▶ TASK TO CARRY OUT
Using the records provided below, locate and copy each line that contains the word "phase".

== ENTRIES SUPPLIED ==

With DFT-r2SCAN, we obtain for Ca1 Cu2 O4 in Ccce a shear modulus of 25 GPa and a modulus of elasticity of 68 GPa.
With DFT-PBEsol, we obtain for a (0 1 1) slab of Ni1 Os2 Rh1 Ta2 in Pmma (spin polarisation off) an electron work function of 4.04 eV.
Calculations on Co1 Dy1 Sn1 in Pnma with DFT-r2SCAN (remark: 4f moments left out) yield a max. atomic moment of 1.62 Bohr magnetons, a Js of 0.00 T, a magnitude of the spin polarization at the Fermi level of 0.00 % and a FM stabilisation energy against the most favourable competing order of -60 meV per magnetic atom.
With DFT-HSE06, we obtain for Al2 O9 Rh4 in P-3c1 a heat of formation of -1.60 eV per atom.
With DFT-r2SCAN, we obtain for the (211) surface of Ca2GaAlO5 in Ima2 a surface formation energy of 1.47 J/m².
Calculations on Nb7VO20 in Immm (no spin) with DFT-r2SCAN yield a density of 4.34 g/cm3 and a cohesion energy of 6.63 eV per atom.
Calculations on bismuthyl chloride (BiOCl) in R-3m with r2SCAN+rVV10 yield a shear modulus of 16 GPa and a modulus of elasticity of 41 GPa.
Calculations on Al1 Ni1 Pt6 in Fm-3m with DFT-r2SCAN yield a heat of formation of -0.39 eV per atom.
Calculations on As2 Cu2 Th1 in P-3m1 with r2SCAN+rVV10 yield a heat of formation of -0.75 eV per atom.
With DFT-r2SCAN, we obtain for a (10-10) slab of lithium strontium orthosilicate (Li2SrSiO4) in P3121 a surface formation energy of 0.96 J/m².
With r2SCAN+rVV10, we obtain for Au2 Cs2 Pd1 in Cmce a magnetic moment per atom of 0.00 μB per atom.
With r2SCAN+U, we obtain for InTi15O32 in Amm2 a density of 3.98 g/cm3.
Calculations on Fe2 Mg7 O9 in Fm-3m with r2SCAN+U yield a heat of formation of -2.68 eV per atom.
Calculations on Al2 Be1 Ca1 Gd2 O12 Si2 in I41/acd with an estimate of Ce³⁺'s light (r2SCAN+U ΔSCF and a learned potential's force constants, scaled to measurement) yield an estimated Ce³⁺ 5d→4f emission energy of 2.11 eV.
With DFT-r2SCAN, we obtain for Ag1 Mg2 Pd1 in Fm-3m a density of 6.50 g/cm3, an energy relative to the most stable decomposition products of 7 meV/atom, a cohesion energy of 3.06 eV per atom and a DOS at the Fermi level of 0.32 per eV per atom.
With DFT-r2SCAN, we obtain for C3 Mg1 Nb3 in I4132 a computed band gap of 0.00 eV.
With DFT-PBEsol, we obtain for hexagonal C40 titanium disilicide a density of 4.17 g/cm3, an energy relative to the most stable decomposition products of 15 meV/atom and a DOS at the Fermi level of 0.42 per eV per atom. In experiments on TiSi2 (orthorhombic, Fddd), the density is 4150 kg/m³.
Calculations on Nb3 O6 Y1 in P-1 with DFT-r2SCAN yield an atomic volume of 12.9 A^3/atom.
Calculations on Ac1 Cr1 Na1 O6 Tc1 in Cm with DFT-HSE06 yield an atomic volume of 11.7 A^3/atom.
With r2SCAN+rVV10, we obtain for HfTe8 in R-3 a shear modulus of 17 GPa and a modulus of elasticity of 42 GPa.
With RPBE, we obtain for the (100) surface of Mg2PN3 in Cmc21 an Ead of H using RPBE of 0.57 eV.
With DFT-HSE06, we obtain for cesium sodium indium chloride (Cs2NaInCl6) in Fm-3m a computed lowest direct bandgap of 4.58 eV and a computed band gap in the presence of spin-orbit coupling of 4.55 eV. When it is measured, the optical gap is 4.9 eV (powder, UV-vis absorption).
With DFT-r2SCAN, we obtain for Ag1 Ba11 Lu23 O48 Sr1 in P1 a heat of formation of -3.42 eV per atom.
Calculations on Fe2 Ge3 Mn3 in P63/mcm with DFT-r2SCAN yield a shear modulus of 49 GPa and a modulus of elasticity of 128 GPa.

===
== ENTRIES SUPPLIED ==

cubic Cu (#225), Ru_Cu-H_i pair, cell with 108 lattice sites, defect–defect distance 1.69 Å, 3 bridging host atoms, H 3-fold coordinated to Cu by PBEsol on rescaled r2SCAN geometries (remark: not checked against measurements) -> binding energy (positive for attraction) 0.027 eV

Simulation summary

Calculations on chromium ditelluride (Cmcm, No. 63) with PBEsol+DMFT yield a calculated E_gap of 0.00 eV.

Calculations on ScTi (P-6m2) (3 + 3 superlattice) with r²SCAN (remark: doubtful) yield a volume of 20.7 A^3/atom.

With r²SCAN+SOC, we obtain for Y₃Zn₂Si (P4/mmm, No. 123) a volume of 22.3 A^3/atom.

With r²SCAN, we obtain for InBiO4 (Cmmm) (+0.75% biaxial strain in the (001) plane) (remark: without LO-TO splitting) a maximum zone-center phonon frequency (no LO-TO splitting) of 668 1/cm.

===
== ENTRIES SUPPLIED ==

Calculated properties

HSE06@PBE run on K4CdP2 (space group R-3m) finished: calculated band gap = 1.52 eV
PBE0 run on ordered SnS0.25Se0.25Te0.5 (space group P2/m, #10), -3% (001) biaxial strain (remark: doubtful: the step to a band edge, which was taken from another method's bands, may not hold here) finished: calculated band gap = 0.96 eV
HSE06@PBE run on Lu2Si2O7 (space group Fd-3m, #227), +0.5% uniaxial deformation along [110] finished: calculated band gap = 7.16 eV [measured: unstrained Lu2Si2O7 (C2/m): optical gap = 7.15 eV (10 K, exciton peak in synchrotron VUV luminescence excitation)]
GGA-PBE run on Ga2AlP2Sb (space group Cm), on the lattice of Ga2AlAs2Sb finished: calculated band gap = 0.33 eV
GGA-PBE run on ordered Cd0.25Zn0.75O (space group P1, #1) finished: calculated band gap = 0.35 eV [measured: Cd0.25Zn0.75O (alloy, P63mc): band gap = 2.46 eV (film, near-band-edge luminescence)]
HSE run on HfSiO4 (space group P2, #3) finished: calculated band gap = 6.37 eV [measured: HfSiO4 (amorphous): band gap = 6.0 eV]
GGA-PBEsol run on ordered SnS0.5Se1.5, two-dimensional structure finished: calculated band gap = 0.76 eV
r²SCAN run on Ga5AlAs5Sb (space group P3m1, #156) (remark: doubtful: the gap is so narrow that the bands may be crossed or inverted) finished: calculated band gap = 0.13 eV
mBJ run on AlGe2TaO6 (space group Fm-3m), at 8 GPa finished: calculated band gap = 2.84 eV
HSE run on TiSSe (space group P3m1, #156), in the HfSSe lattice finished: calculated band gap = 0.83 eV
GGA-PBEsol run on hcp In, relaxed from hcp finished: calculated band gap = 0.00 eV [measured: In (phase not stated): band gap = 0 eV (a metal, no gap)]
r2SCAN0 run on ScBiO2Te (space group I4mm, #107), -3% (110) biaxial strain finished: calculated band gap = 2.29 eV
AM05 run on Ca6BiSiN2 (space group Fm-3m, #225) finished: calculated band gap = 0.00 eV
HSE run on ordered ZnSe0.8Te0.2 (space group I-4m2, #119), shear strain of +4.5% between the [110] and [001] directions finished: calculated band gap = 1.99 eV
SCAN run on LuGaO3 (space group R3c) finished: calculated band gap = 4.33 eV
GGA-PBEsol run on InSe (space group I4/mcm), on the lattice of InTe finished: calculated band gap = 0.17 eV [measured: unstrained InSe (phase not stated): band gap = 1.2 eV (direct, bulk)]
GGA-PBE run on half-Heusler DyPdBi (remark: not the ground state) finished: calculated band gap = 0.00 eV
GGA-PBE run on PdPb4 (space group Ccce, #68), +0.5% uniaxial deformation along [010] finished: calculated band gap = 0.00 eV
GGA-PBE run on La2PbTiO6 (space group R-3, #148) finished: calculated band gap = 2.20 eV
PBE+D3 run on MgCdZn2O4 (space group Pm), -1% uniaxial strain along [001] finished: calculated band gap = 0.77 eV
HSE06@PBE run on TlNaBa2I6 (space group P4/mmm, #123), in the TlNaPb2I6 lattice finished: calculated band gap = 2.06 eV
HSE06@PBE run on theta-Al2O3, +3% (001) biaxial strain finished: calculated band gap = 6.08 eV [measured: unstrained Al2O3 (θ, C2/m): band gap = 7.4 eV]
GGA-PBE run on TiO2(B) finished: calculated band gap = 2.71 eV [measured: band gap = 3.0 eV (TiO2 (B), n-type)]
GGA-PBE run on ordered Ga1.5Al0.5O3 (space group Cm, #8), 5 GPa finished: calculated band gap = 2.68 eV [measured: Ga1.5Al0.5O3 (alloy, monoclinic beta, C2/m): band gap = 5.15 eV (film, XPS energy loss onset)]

===

▶ SOLUTION FOR THIS TASK
GGA-PBEsol run on hcp In, relaxed from hcp finished: calculated band gap = 0.00 eV [measured: In (phase not stated): band gap = 0 eV (a metal, no gap)]
GGA-PBEsol run on InSe (space group I4/mcm), on the lattice of InTe finished: calculated band gap = 0.17 eV [measured: unstrained InSe (phase not stated): band gap = 1.2 eV (direct, bulk)]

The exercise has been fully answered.